Traditionally, after a divorce the parents share any children in joint custody. This means that both parents have equal legal and physical custody of the children. Most of the time, this manifests itself in co-parenting.
However, if you have recently gone through a very high-conflict divorce or your ex-spouse suffers from personality disorders, maintaining a co-parenting relationship might seem like an impossibility. According to Healthline, post-divorce joint custody situations that do not lend themselves to traditional co-parenting may benefit from parallel parenting instead.
What makes parallel parenting different?
In “normal” co-parenting situations, it is likely that the family will come together on certain occasions to celebrate things as a family. For instance, it is possible that the family will celebrate major holidays and birthdays together. It is also possible that the ex-spouses (with new partners if applicable) may attend sporting events or dance recitals together to support their children.

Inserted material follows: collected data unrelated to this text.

compound	symmetry	system	method	remark	result
wz-Ga₀.₇₅Sc₀.₂₅N with a cation-site Y concentration of 16.7%	-	zero stress, one Ga₂₈Sc₁₂Y₈N₄₈ special quasirandom structure (SQS)	DFT-HSE06	not checked against measurements	static permittivity perpendicular to c (at fixed strain) 11.01; static permittivity along c (at fixed strain) 14.97
InGaZnO₄ quenched into the amorphous state at 3 K ps⁻¹	-	O atom (bonded to 2 Ga and 1 Zn; 3.79 Å from the defect) at an O vacancy holding one H (charge -1; as H on metal; the missing O was bonded to 3 In; nearest metals In at 1.9 Å, In at 1.9 Å, In at 2.0 Å, Zn at 2.9 Å and Ga at 3.5 Å)	HSE06 on r²SCAN geometries	such values missed their lab check; a learned potential made the glass; metals trap two of the electrons, and in HSE06 such forms are almost never as stable as charge +1; includes a lasting rearrangement of the glass	quadrupole coupling C_Q of ¹⁷O 3.24 MHz
AbA BaB stacking configuration of the H-WSTe-on-WSe₂ bilayer (Te-W-S, Te facing WSe₂)	-	stacking order: bottom → top, anions: uppercase, in-plane lattices: strained to match	rev-vdW-DF2	not checked against measurements; sensitive to the choice of valence shells	interlayer spacing between the facing atomic planes 3.317 Å
LaRhIn	P-62m	r2SCAN structure	LAK + Boltzmann transport with a constant mean free path	not checked against measurements	transverse orbital magnetoresistance Δρ/ρ (averaged over three axes, with field times mean free path at 100 T nm) 3.1 %; transverse orbital magnetoresistance Δρ/ρ (averaged over three axes, with field times mean free path at 1000 T nm) 67 %; longitudinal orbital magnetoresistance Δρ/ρ (averaged over three axes, with field times mean free path at 100 T nm) 1.8 %; longitudinal orbital magnetoresistance Δρ/ρ (averaged over three axes, with field times mean free path at 1000 T nm) 31 %
rutile SnO2	P42/mnm	Fe on Sn's site, charge +1, spin 3/2, about D2h symmetry, nucleus: Sn with 6 O at 2.05 to 2.12 Å, 3.69 Å from the atom with the most spin, mean of 4 alike	DFT-HSE06	the ground state is unsure	net spin on the atom (in its Voronoi cell) 0.002 electrons; net s spin on the atom (in its PAW sphere) 0.002 electrons; net p spin on the atom (in its PAW sphere) 0.001 electrons; net d spin on the atom (in its PAW sphere) -0.001 electrons
2H-WSe2 (P63/mmc) with Ta on 2% of the W sites (3.2×10²⁰ cm⁻³)	-	bulk layered crystal, periodic array of neutral dopants, at the undoped r2SCAN+rVV10 lattice, site symmetry -6m2	r²SCAN+rVV10	not checked against measurements	mean nearest-neighbor distance of Ta 2.566 Å; displacement of Ta from the lattice site 0.00 Å; mean nearest-neighbor distance of the replaced atom in the undoped host 2.533 Å
vacancy of oxygen at the 180-degree domain wall on (100) in polar orthorhombic (Pca21) Hf₀.₅Zr₀.₅O₂	-	with the tetragonal pattern reversed and the polar layers in register, cations ordered in planes that alternate along c, charge 0, defect at (0.25, 0.75, 0.25) of the non-polar parent's cell, 3-fold O site, one defect per 51 Å² of wall, wall moving with oxygen crossing the cation plane	r²SCAN+rVV10	not checked against measurements	barrier for the same area of wall without the defect 0.112 eV
wurtzite GaN with Be on 6.25% of the cation sites and compensating vacancies on 2.08% of the N sites	-	zero stress, one Ga₄₅Be₃N₄₇ special quasirandom structure (SQS), single-domain	DFT-HSE06	the same calculation in r2SCAN+rVV10 missed its lab check	piezoelectric constant d33 2.6 pm/V; piezoelectric constant d31 -1.3 pm/V; piezoelectric constant d15 -2.8 pm/V; piezoelectric constant d33,f of a clamped film (along c) 2.00 pm/V
bare Cu(100) substrate	-	ordered monolayer of the thiol C11H24OS (R-SH → RS* + ½ H2, R = 11-hydroxyundecyl), packing density 5.26 molecules/nm², 2 per supercell	BEEF-vdW on rev-vdW-DF2 geometries	this kind of calculation missed its lab check; without the metal adatoms that real thiolates bind; such changes were mostly too negative	change in work function on coating -1.07 eV
GaN(0001) surface with 75% of the surface Ga sites terminated by OH and 25% by H₂O	-	band of the torsion of OH2 bonded to Ga (mixed with the torsion of OH bonded to Ga; the 3rd highest in wavenumber of 3 such; one mode per cell), 1.0 nm² surface cell	r²SCAN+rVV10	the slab has an unscreened polarization field	share of the named motion in the band 62 %
step in which adsorbed CH₂CH and adsorbed O react to give adsorbed C₂H₂ and adsorbed OH on Mo(321)	-	-	rev-vdW-DF2	-	C-H distance in the transition state (breaking bond) 1.35 Å; H-O distance in the transition state (forming bond) 1.34 Å; magnitude of the transition state's imaginary frequency (rigid slab) 1428 cm-1; net Bader charge on the adsorbate in the transition state -1.95 e; zero-point correction to the forward barrier -0.12 eV
the aqueous cleavage of the Ge-O bond of Ge(OGeH3)(OH)2-OGeH3 (a cluster model of GeO2) by F⁻	-	3 further explicit waters, etchant at 1 mol/L, associative path	ωB97M-V/SMD//B3LYP-D4	this method missed its lab check	Gibbs energy barrier at 25 °C (largest rise from the reactants or any minimum reached first) 71.3 kJ/mol; log10 of the Eyring rate per bond in s⁻¹ (25 °C, 1 mol/L of etchant) 0.3; log10 of the second-order Eyring rate constant per bond in L mol⁻¹ s⁻¹ (25 °C, dilute limit) 0.3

In parallel parenting, the parents are never in the same place at the same time other than for brief custody exchanges. In a parallel parenting situation, the child may have multiple birthday events. It is possible that one parent would attend the sporting event, and the other parent would attend the post-game pizza party.
How long does parallel parenting go on for?
This depends on the individual family. Particularly in cases where one ex-spouse suffers from personality disorders, parallel parenting may be the best choice. It allows the children access to both parents and shields them from unnecessary conflict.
In other situations, a period of successful parallel parenting might allow the situation to convert to a more traditional co-parenting relationship.